The Balasny brothers had only ever been summer swimmers before joining Skyy in 2011. Since then, their improvement has been rapid.
“In all honesty, those first few years, we really weren’t good and we still worked on it,” Alec said. “It’s the work we did when we were bad, and yet we still came every day. That’s what made us better.”
“It’s about making a commitment to wanting to be better,” Kyle explained. “It’s saying, ‘I’m gonna be good’ and working really hard both inside and outside of the pool, just to be the best you can be. It’s 10 percent physical, 90 percent mental.”
Coccaro described that she went also through changes when she first joined Skyy.
“I did not want to swim anymore. The first two weeks on Skyy, I was making every excuse under the sun so I could get out of the pool and not swim,” Coccaro admitted. “Then Erin pulled me out of the pool and had a talk with me and I was like, ‘Alright, this is a coach that really cares about me.’ She wanted me to succeed and that made me want to succeed, too.”

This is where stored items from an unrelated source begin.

cubic CoWTaTi in F-43m, no. 216 by PBEsol (remark: without LO-TO splitting) → top optical phonon 257 cm-1
cubic Pt4NdBa in F-43m, no. 216 by MACE-MPA-0 (machine-learned potential) (remark: without LO-TO splitting) → top optical phonon 181 cm-1
tetragonal Au3PS4 in I-42m, no. 121 by PET-OMat-S (machine-learned potential) (remark: without LO-TO splitting) → top optical phonon 394 cm-1
orthorhombic NiPtCo2 in Pmmm, no. 47 by PBEsol (remark: without LO-TO splitting) → top optical phonon 255 cm-1
rhombohedral BiCu3 in R-3m, no. 166 by PET-OMAD-S (machine-learned potential) (remark: without LO-TO splitting) → top optical phonon 245 cm-1
Fe4Ni8In3Ga in Pm-3m by MACE-MPA-0 (machine-learned potential) (remark: without LO-TO splitting) → top optical phonon 234 cm-1
Ba2ZrSnO6 in P4/mmm by rigid-ion Morse (force field) (remark: without LO-TO splitting) → top optical phonon 846 cm-1
triclinic C34H42N6NiS4 in P-1, no. 2, at 1 GPa by r2SCAN+D3(BJ) (remark: without LO-TO splitting) → top optical phonon 3237 cm-1
monoclinic GdKSeS in P2/m, no. 10 by HSE06 (remark: without LO-TO splitting) → top optical phonon 242 cm-1
monoclinic AuAgMo16 in C2/m, no. 12 by PBEsol (remark: without LO-TO splitting) → top optical phonon 263 cm-1
C8O4Te2 in Pnnm by rVV10 (remark: without LO-TO splitting) → top optical phonon 1739 cm-1
tetragonal GaRh5P in P4/mmm, no. 123 by MACE-MPA-0 (machine-learned potential) (remark: without LO-TO splitting) → top optical phonon 316 cm-1
hexagonal Nb5Ge in P-62m, no. 189 by MACE-MPA-0 (machine-learned potential) (remark: without LO-TO splitting) → top optical phonon 192 cm-1
tetragonal PdFeCaGe2 in I-4m2, no. 119 by PET-OMat-S (machine-learned potential) (remark: not the ground state; without LO-TO splitting) → top optical phonon 253 cm-1
hexagonal HfCsCl3 in P63/mmc, no. 194 by MACE-MPA-0 (machine-learned potential) (remark: without LO-TO splitting) → top optical phonon 235 cm-1
rhombohedral Sb3S4 in R-3m, no. 166 by LDA (remark: without LO-TO splitting) → top optical phonon 251 cm-1
Zr2Ti2BiSb in I4mm by PBEsol (remark: without LO-TO splitting) → top optical phonon 295 cm-1
hexagonal Sn2In3RhLa3 in P-62m, no. 189 by PET-MAD-S 1.6 (machine-learned potential) (remark: without LO-TO splitting) → top optical phonon 133 cm-1
tetragonal HgLi2SiSe4 in I-42m, no. 121 by vdW-DF2 (remark: without LO-TO splitting) → top optical phonon 381 cm-1
monoclinic Ni6Co3Fe5 in Cm, no. 8 by PET-OMat-S (machine-learned potential) (remark: without LO-TO splitting) → top optical phonon 289 cm-1
tetragonal CHN, at 1 GPa by HSE06+D3 (remark: without LO-TO splitting) → top optical phonon 3203 cm-1
monoclinic SnNaF2Br in P21/m, no. 11 by PET-MAD-S 1.6 (machine-learned potential) (remark: without LO-TO splitting) → top optical phonon 415 cm-1
hexagonal LuKTe2 in P63/mmc, no. 194 by BEEF-vdW (remark: without LO-TO splitting) → top optical phonon 158 cm-1
tetragonal SbGaO2S in P4mm, no. 99 by MACE-MPA-0 (machine-learned potential) (remark: without LO-TO splitting) → top optical phonon 466 cm-1
PbTe in P63/mmc by MACE-MPA-0 (machine-learned potential) (remark: without LO-TO splitting) → top optical phonon 85 cm-1; vs experiment: PbTe (Fm-3m): highest zone-centre phonon 31.7 cm⁻¹ (a transverse optical mode, at 300 K)
6H-Ta2Ba4O9 in P63/m, no. 176, +2.4% uniaxial strain along [1-100], other dimensions held by r2SCAN (remark: without LO-TO splitting) → top optical phonon 788 cm-1
tetragonal SnTa8 in I4/mmm, no. 139 by PET-OMat-S (machine-learned potential) (remark: without LO-TO splitting) → top optical phonon 167 cm-1
monoclinic C7H3F2N in P21/m, no. 11, at 3 GPa by r2SCAN+D3(BJ) (remark: without LO-TO splitting) → top optical phonon 3281 cm-1
tetragonal GaCuPd2 in P4/mmm, no. 123, +1.6% biaxial strain in the (001) plane, other dimensions held by PET-OMat-S (machine-learned potential) (remark: without LO-TO splitting) → top optical phonon 198 cm-1
cubic Pd4AuY in F-43m, no. 216 by PBEsol (remark: without LO-TO splitting) → top optical phonon 312 cm-1
orthorhombic Al3Ga2Sc3N8 in Cmm2, no. 35 by PET-OMAD-S (machine-learned potential) (remark: without LO-TO splitting) → top optical phonon 735 cm-1
SrLaPt2P2 in P-3m1 by PBEsol (remark: without LO-TO splitting) → top optical phonon 313 cm-1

“Starting over with Skyy, I didn’t realize how hard it was going to be but it’s also more rewarding,” Miller said. “Working with a kid for three or four years and seeing them go from first-time club swimmers to making JOs and Zones, it’s definitely more rewarding.
“If you give me 100 percent, I don’t care if you’re bronze. If you give me everything you got, I’ll give you everything I got,” Miller continued. “All of these kids here, they give me everything. I never drive to the pool not wanting to be there.”
“I do,” Matt Tieleman, a 16-year-old Sectionals qualifier, muttered under his breath. Once again, the room erupted in laughter.